Re: My Attempt to Explain Biased probes

Post by D Tibbets »

I'll interject some of my understanding of the Debye length. Based onb my reading the Debye length is defined by setting up a situation where there is current transfer, but an infinitely small current. If there was no current the situation would be static and the Debye length would be undefined. If there is more than an almost infinitely small current, again the Debye definition becomes meaningless. It is this very narrow definition that confounds my understanding when it is applied to dynamic situations. The Debye length/ shielding occurs because electrons have less inertia than ions, so when exposed to a fixed point potential, they will start moving faster than the ions. This creates a charge separation which 'shields the fixed electrode from charged particles further away than som distance as defined by the Debye length. This is fine, but what happens when charge separation is changing on time scales/ current amounts that are not in the Debye definition. Things becomes blurred. The electrode is shielded, but the electron halfway to the Debye length still sees the charge on the electrode, and also the charges on all of the charged particles within a Dbye length of itself. Charged particle motions would shift accordingly. Essentially there are an almost infinite number of Debye lengths that overlap. Thus a charged particle will eventually see the potential that was introduced into the system. It is a question of time. At high currents the time delay for the effect of the unbalanced potential to extend across the plasma is short, at tiny currents the time is long. At almost infinitely small currents the Debye length is limiting the potential imbalance communication distance and this approximation applies only if the current is infinitely small or the time slice is infinitely small. Obviously, a plasma is a conductor and current will pass through it even at distances much greater than the Debye length. It is this static verses dynamic picture that gives me problems with some of the plasma characterizations. I know that this Debye relationship is involved in a lot of calculations, but again the dynamic evolution of the charge separation/ potential across the plasma is an iterative process that changes with time (unless the charge flow is infinitely small). This ties in with various concepts like global neutrality or not and quasi neutrality limits.

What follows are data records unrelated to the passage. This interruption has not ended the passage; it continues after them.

Relaxed point defects in InAsSe (Pnma)

Each is one defect in a periodic cell, named by the atoms that it adds and removes. Nearby atoms may have rearranged, and its site needn't be the most stable one. Unless it was free, the lattice is the bulk crystal's, which may come from another functional.

One interstitial H atom (As16HIn16Se16, charge +1), relaxed in r2SCAN+rVV10:
49
Lattice="7.499 -7.7895 0 7.499 7.7895 0 0 0 11.0011" pbc="T T T"
As 3.807 -2.912 0.81
As 11.311 -2.934 0.81
As 3.82 0.97 0.8
As 11.293 0.973 0.834
In 8.713 -2.917 0.937
In 1.224 0.98 0.86
In 8.69 0.982 0.939
In 8.707 4.883 0.931
Se 7.154 -4.881 1.702
Se 7.118 -0.977 1.678
Se 7.119 2.944 1.679
Se 7.148 6.849 1.702
Se 10.833 -1.071 3.764
Se 3.388 -0.973 3.81
Se 3.39 2.898 3.813
Se 10.838 2.997 3.762
H 8.37 -6.807 3.935
In 12.269 0.963 4.383
In 4.994 0.963 4.542
In 4.983 -2.911 4.565
As 7.595 0.975 4.643
In 4.984 4.843 4.561
As 7.589 -2.894 4.666
As 7.589 4.847 4.662
As 7.313 -6.812 5.034
As 7.476 -0.95 6.338
As 7.477 2.892 6.336
In 10.122 -4.864 6.44
In 2.622 -0.977 6.437
In 10.077 2.923 6.446
As 7.509 -4.725 6.463
In 10.076 -0.979 6.452
As 7.508 6.674 6.456
Se 11.702 0.974 7.085
Se 4.171 -2.934 7.191
Se 11.674 -2.906 7.19
Se 4.176 0.975 7.185
Se 7.851 -6.82 9.273
Se 7.881 -2.938 9.3
Se 7.893 0.97 9.306
Se 7.867 4.877 9.299
In 6.306 -0.975 10.043
In 6.302 2.915 10.046
In 6.295 -4.869 10.089
As 3.704 -0.972 10.127
In 13.788 -0.973 10.088
As 3.702 2.923 10.128
As 11.191 -0.963 10.159
As 11.194 2.916 10.158

One interstitial H atom (As16HIn16Se16, charge -1), loosely relaxed in r2SCAN+rVV10:
49
Lattice="7.499 -7.7895 0 7.499 7.7895 0 0 0 11.0011" pbc="T T T"
As 11.212 -2.901 0.812
As 11.172 0.947 0.834
As 3.801 1.005 0.846
As 3.79 -2.956 0.854
In 8.589 -2.901 1.01
In 1.192 0.98 0.955
In 8.56 0.989 1.011
In 8.684 4.892 0.959
Se 7.049 -4.903 1.736
Se 7.033 2.997 1.724
Se 6.957 -0.955 1.77
Se 7.202 6.838 1.814
Se 3.461 -0.977 3.853
Se 10.979 -0.98 3.86
Se 3.463 2.923 3.865
Se 10.976 2.916 3.853
In 5.052 -2.918 4.593
In 5.047 0.971 4.588
In 12.561 0.973 4.603
In 5.059 4.86 4.606
As 7.66 -6.821 4.701
As 7.655 -2.927 4.703
As 7.65 0.983 4.698
As 7.658 4.866 4.713
As 7.537 -4.866 6.393
As 7.543 -0.972 6.369
As 7.543 2.915 6.387
As 7.538 6.813 6.394
In 10.136 -4.859 6.506
In 2.636 -0.966 6.488
In 10.148 -0.964 6.49
In 10.142 2.925 6.492
Se 4.223 -2.91 7.223
Se 11.731 -2.909 7.235
Se 4.228 0.98 7.222
Se 11.735 0.985 7.227
Se 8.004 4.824 9.338
Se 7.971 -6.808 9.356
Se 7.748 -2.976 9.351
Se 7.749 0.991 9.357
In 13.664 -1.008 9.999
In 6.257 -4.988 10.09
In 6.236 -0.99 10.109
In 6.269 3.023 10.061
As 3.645 -0.973 10.205
As 10.74 -0.977 10.218
As 3.662 2.947 10.153
As 11.147 2.898 10.171
H 9.256 -1.01 10.692

One interstitial H atom (As16HIn16Se16, atomic moments summing to 0.6 μB), loosely relaxed in r2SCAN+rVV10:
49
Lattice="7.499 -7.7895 0 7.499 7.7895 0 0 0 11.0011" pbc="T T T"
As 3.677 -2.874 0.925
As 3.686 0.943 0.894
As 11.285 -3.081 1.036
In 8.684 -2.938 0.982
In 1.052 0.851 0.966
In 8.663 0.988 1.007
In 8.537 4.986 0.984
As 11.263 1.137 1.084
Se 7.072 2.924 1.745
Se 7.109 -4.871 1.76
Se 7.124 -0.985 1.778
Se 7.006 6.824 1.904
Se 3.413 -0.975 3.896
Se 10.879 -0.979 3.879
Se 3.368 2.903 3.912
Se 10.852 2.939 3.909
In 4.984 -2.933 4.621
In 4.984 0.98 4.625
In 12.436 0.989 4.626
In 4.947 4.857 4.63
As 7.541 -6.745 4.674
As 7.582 -2.921 4.722
As 7.579 0.981 4.728
As 7.55 4.808 4.675
As 7.556 6.819 6.25
As 7.439 -4.852 6.417
As 7.447 -0.978 6.393
As 7.441 2.901 6.421
In 10.037 -4.891 6.543
In 2.658 -0.966 6.539
In 10.039 -0.965 6.481
In 10.035 2.964 6.556
Se 4.198 -2.936 7.274
Se 11.618 -2.901 7.278
Se 4.194 1.009 7.279
Se 11.618 0.976 7.27
In 13.681 -0.997 8.75
Se 7.87 -6.785 9.344
Se 7.838 -2.923 9.391
Se 7.859 0.938 9.399
Se 7.9 4.813 9.35
H 10.377 -0.951 9.761
In 6.255 -4.891 10.147
In 6.273 2.917 10.115
As 3.649 -0.979 10.215
In 6.255 -0.985 10.177
As 3.655 2.894 10.242
As 11.14 2.948 10.29
As 11.646 -0.957 10.647

One interstitial Na atom (As16In16NaSe16, charge +1), relaxed in r2SCAN+rVV10:
49
Lattice="7.499 -7.7895 0 7.499 7.7895 0 0 0 11.0011" pbc="T T T"
As 11.184 -2.924 0.57
As 3.892 -2.923 0.815
In 8.615 -2.919 0.802
As 3.874 0.983 0.845
As 11.386 0.96 0.846
In 8.811 4.873 0.823
In 8.799 0.876 0.867
In 1.288 1.077 0.873
Se 7.115 -4.872 1.63
Se 7.124 -0.957 1.634
Se 7.278 2.887 1.59
Se 7.265 6.855 1.586
Na 5.571 4.866 2.502
Se 3.343 -0.964 3.807
Se 10.837 2.899 3.807
Se 10.938 -1.105 3.944
Se 3.463 3.04 3.932
In 4.924 -2.928 4.524
In 4.937 0.982 4.546
In 12.424 0.951 4.547
As 7.528 -6.834 4.629
As 7.529 -2.921 4.618
As 7.537 0.985 4.63
As 7.464 4.868 4.835
In 4.897 4.873 5.273
As 7.358 -4.88 6.28
As 7.352 -0.975 6.282
In 2.576 -0.967 6.443
As 7.468 2.83 6.41
In 10.067 2.922 6.441
As 7.472 6.896 6.412
In 9.934 -4.959 6.49
In 9.927 -0.889 6.507
Se 4.135 -2.919 7.183
Se 4.148 0.993 7.189
Se 11.634 0.963 7.193
Se 11.259 -2.925 7.578
Se 7.81 -2.922 9.193
Se 7.928 4.86 9.228
Se 7.961 -6.79 9.259
Se 7.954 0.935 9.262
In 6.298 -4.9 9.969
In 13.876 -0.959 9.979
In 6.293 -0.95 9.981
In 6.373 2.899 9.99
As 11.264 -0.878 10.058
As 3.76 2.825 10.053
As 3.709 -0.949 10.166
As 11.215 2.904 10.168

One interstitial Na atom (As16In16NaSe16, charge -1), loosely relaxed in r2SCAN+rVV10:
49
Lattice="7.499 -7.7895 0 7.499 7.7895 0 0 0 11.0011" pbc="T T T"
As 11.008 -3.011 0.606
As 11.024 1.044 0.621
As 3.73 -2.967 0.758
As 3.749 0.995 0.759
In 8.451 -2.953 0.916
In 1.143 1.002 0.857
In 8.459 1.02 0.928
In 8.625 4.849 0.856
Se 6.928 -4.951 1.649
Na 12.651 -1.01 1.579
Se 6.953 -0.966 1.702
Se 6.914 3.016 1.656
Se 7.724 6.823 2.218
Se 3.608 -0.976 3.785
Se 3.523 2.906 3.825
Se 11.032 2.922 3.81
Se 10.971 -0.991 3.915
In 5.151 -2.939 4.545
In 12.539 0.945 4.638
In 5.15 0.983 4.553
As 7.649 -6.765 4.709
As 7.756 -2.922 4.7
As 7.755 0.976 4.7
As 7.657 4.817 4.701
In 5.046 4.871 4.655
As 7.582 -0.977 6.346
As 7.641 6.81 6.34
As 7.554 -4.845 6.403
In 2.756 -0.97 6.41
As 7.57 2.889 6.401
In 10.165 2.962 6.448
In 10.152 -4.915 6.453
In 10.108 -0.974 7.105
Se 11.792 -2.999 7.24
Se 4.32 -2.923 7.164
Se 4.324 0.984 7.176
Se 11.799 1.048 7.232
In 13.333 -0.986 8.917
Se 7.876 -6.845 9.337
Se 7.688 -2.949 9.306
Se 7.693 0.995 9.314
Se 7.881 4.882 9.325
In 6.18 -4.989 9.948
In 6.149 -0.974 10.031
As 3.586 2.859 10.019
In 6.182 3.034 9.953
As 11.077 2.973 10.02
As 3.563 -0.981 10.125
As 10.438 -0.963 10.122

One interstitial Na atom (As16In16NaSe16, atomic moments summing to 0.6 μB), relaxed in r2SCAN+rVV10:
49
Lattice="7.499 -7.7895 0 7.499 7.7895 0 0 0 11.0011" pbc="T T T"
As 11.101 -2.994 0.677
As 11.099 1.043 0.678
As 3.756 -2.96 0.76
As 3.766 1.011 0.751
In 8.523 -2.945 0.888
In 1.163 0.996 0.882
In 8.518 1.007 0.887
In 8.654 4.856 0.881
Se 6.982 -4.916 1.649
Se 7.013 -0.969 1.68
Na 12.757 -0.98 1.669
Se 6.977 2.983 1.653
Se 7.828 6.821 2.292
Se 3.558 -0.984 3.799
Se 3.43 2.887 3.847
Se 10.932 2.931 3.84
Se 10.921 -0.987 3.931
In 5.084 -2.951 4.553
In 5.084 0.981 4.556
As 7.578 -6.746 4.717
As 7.679 -2.947 4.701
As 7.683 0.985 4.701
In 12.475 0.999 4.666
In 4.982 4.819 4.668
As 7.588 4.791 4.706
As 7.497 -0.985 6.341
As 7.575 6.807 6.308
As 7.479 -4.841 6.429
In 2.704 -0.974 6.421
As 7.499 2.873 6.423
In 10.077 -4.941 6.477
In 10.088 2.99 6.476
In 10.075 -0.979 6.663
Se 4.266 -2.928 7.187
Se 4.267 0.985 7.194
Se 11.67 -2.964 7.253
Se 11.667 1.013 7.252
In 13.494 -0.982 8.823
Se 7.844 -6.862 9.338
Se 7.753 -2.925 9.283
Se 7.74 0.975 9.282
Se 7.844 4.897 9.333
In 6.219 -4.937 9.984
In 6.177 -0.978 10.034
As 3.614 2.89 10.028
In 6.214 2.985 9.999
As 11.112 2.956 10.034
As 3.592 -0.975 10.126
As 11.012 -0.969 10.056

One interstitial Li atom (As16In16LiSe16, charge +1), relaxed in r2SCAN+rVV10:
49
Lattice="7.499 -7.7895 0 7.499 7.7895 0 0 0 11.0011" pbc="T T T"
In 8.545 -2.961 0.785
As 3.676 -2.932 0.796
As 11.147 -2.925 0.764
As 3.673 0.978 0.789
In 8.545 1.022 0.77
As 11.149 0.969 0.764
In 1.072 0.978 0.888
In 8.572 4.875 0.898
Se 6.978 -4.863 1.633
Se 7.009 -0.964 1.607
Se 6.978 2.928 1.628
Se 7 6.826 1.656
Li 8.824 -0.934 3.43
Se 3.514 -0.984 3.796
Se 11.255 -0.979 3.769
Se 3.522 2.921 3.808
Se 11.032 2.901 3.8
In 5.082 -2.917 4.544
As 7.785 -6.812 4.634
In 5.07 0.956 4.554
In 12.697 1.058 4.57
In 5.193 4.765 4.559
As 7.782 4.872 4.63
As 7.679 -2.986 4.657
As 7.667 1.046 4.668
As 7.644 -4.896 6.343
As 7.67 -0.979 6.3
As 7.647 2.951 6.344
As 7.613 6.811 6.3
In 10.291 -0.977 6.416
In 10.246 2.914 6.439
In 10.242 -4.855 6.458
In 2.707 -0.976 6.456
Se 4.311 -2.909 7.175
Se 11.849 -2.921 7.173
Se 4.304 0.968 7.183
Se 11.837 0.983 7.177
Se 7.707 -2.939 9.213
Se 7.701 0.98 9.206
Se 7.743 -6.824 9.264
Se 7.748 4.867 9.269
In 6.124 -0.98 9.904
In 6.14 -4.897 10.01
In 13.664 -0.978 10.034
In 6.138 2.946 10.004
As 3.538 -0.975 10.133
As 11.057 -0.974 10.091
As 3.541 2.912 10.097
As 11.042 2.937 10.102

One interstitial Li atom (As16In16LiSe16, charge -1), loosely relaxed in r2SCAN+rVV10:
49
Lattice="7.499 -7.7895 0 7.499 7.7895 0 0 0 11.0011" pbc="T T T"
As 11.255 1.041 0.73
As 11.226 -3.02 0.756
As 3.957 -2.944 0.795
As 3.96 0.999 0.8
In 8.652 -2.911 0.943
In 8.675 0.995 0.934
In 1.362 1.064 0.905
In 8.859 4.843 0.88
Se 7.137 -4.917 1.657
Se 7.1 -0.948 1.652
Se 7.174 3.011 1.669
Se 7.461 6.839 1.702
Li 12.524 -0.998 1.842
Se 10.842 -0.986 3.654
Se 3.341 -0.984 3.784
Se 3.283 2.901 3.845
Se 10.764 2.923 3.834
In 4.912 -2.947 4.54
In 4.917 0.976 4.555
As 7.381 -6.825 4.708
As 7.516 -2.92 4.677
In 12.249 0.924 4.679
As 7.517 0.952 4.689
As 7.389 4.836 4.701
In 4.755 4.906 4.701
As 7.293 -0.995 6.326
As 7.337 -4.856 6.357
In 2.497 -0.983 6.394
As 7.341 2.878 6.361
As 7.382 6.794 6.368
In 9.939 -4.889 6.492
In 9.947 2.935 6.479
Se 4.077 -2.916 7.164
Se 11.485 -2.916 7.248
Se 4.066 0.962 7.171
Se 11.507 0.968 7.234
In 9.63 -0.957 7.723
Se 8.278 -6.659 9.278
Se 7.884 -2.929 9.31
Se 7.902 0.989 9.304
Se 8.258 4.73 9.256
In 14.021 -0.949 9.414
In 6.382 -4.987 9.958
In 6.318 -0.963 9.981
In 6.381 3.04 9.999
As 11.26 -0.992 10.101
As 3.762 2.896 10.067
As 11.276 2.952 10.061
As 3.746 -0.963 10.162

One interstitial Li atom (As16In16LiSe16, atomic moments summing to 0.5 μB), relaxed in r2SCAN+rVV10:
49
Lattice="7.499 -7.7895 0 7.499 7.7895 0 0 0 11.0011" pbc="T T T"
As 11.233 -2.938 0.718
As 3.873 -2.911 0.811
As 3.895 0.956 0.822
In 8.763 4.892 0.807
In 8.739 0.943 0.941
As 11.345 0.978 0.873
In 1.284 1.072 0.906
In 8.642 -2.871 0.997
Se 7.133 2.96 1.545
Se 7.163 6.849 1.562
Se 7.088 -4.867 1.681
Se 7.037 -0.897 1.659
Li 5.709 4.911 2.378
Se 3.346 -0.964 3.807
Se 10.836 2.906 3.808
Se 10.922 -1.071 3.903
Se 3.44 2.999 3.895
In 4.925 -2.926 4.52
In 4.945 0.973 4.543
In 12.429 0.963 4.549
As 7.535 -6.831 4.622
As 7.527 -2.926 4.607
As 7.545 0.971 4.642
As 7.49 4.856 4.742
In 4.903 4.866 5.079
As 7.38 -4.876 6.283
As 7.373 -0.997 6.288
In 2.556 -0.966 6.449
As 7.447 2.855 6.38
As 7.447 6.866 6.374
In 9.963 -4.936 6.502
In 9.953 -0.909 6.524
In 10.051 2.921 6.45
Se 4.134 -2.92 7.174
Se 4.15 0.986 7.193
Se 11.634 0.97 7.193
Se 11.384 -2.92 7.476
Se 7.954 4.839 9.212
Se 7.963 -6.812 9.285
Se 7.924 -2.969 9.325
Se 8.052 0.882 9.29
In 13.82 -0.987 9.899
In 6.338 2.838 9.862
In 6.327 -4.904 10.029
In 6.346 -0.988 9.98
As 3.742 -0.959 10.141
As 3.701 2.891 10.123
As 11.19 -0.909 10.153
As 11.223 2.902 10.178

One interstitial Cl atom (As16ClIn16Se16, charge -1), relaxed in r2SCAN+rVV10:
49
Lattice="7.499 -7.7895 0 7.499 7.7895 0 0 0 11.0011" pbc="T T T"
As 10.869 -2.955 0.69
As 3.496 -2.887 0.69
As 3.489 0.969 0.669
As 10.869 1.002 0.718
In 8.244 -2.742 0.838
In 8.408 -6.74 0.897
In 8.252 0.831 0.863
In 8.413 4.854 0.937
Se 6.317 -0.93 1.216
Se 6.817 -4.798 1.66
Se 6.818 2.911 1.654
Se 6.912 6.857 1.728
Cl 8.974 -1.016 2.78
Se 3.736 -1.001 3.826
Se 11.687 -0.992 3.912
Se 3.741 2.935 3.894
Se 11.231 2.855 3.898
In 5.311 -2.956 4.578
In 5.317 0.953 4.568
As 8.036 -6.759 4.7
As 7.92 -3.015 4.74
As 7.925 1.047 4.743
In 12.969 1.072 4.713
In 5.477 4.728 4.685
As 8.042 4.809 4.691
As 7.884 -0.993 6.335
In 10.496 -0.997 6.322
As 7.8 6.803 6.304
In 2.873 -0.987 6.425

One small adjustment to your formula. The Temperature in a thermalized plasma is a range following Maxwell Boltzman distributions. Thus the Debye Length definition results in a range. I believe this is why Debye shielding is often referred to as plus or minus some average. Something like the statement: 'the charged particles do not see a potential located further away than 1-2 Debye lengths (calculated from the average temperature)'. In a Polywell, this range would presumably be less because the plasma is not thermalized fully. The temperature variation is more closely clustered about the average temperature.

Note that in a Tokamak with charged particle confinement times of hundreds of seconds, at a given density and volume, the the flow of current (escaping charged particles) across a barrier (or some other measured locale) represents a far smaller current than in a Polywell where the confinement time is measured in milliseconds and the density is higher. The current difference under similar conditions may be by a factor of ~ 1 million. As such, an almost statically defined Debye length is much closer to the dynamic situation in a Tokamak verses a Polywell. How this effects things is a question that is beyond my pay grade, though it would seem to require very careful interpretation of predictions based on the Debye length without modification.

Dan Tibbets
To error is human... and I'm very human.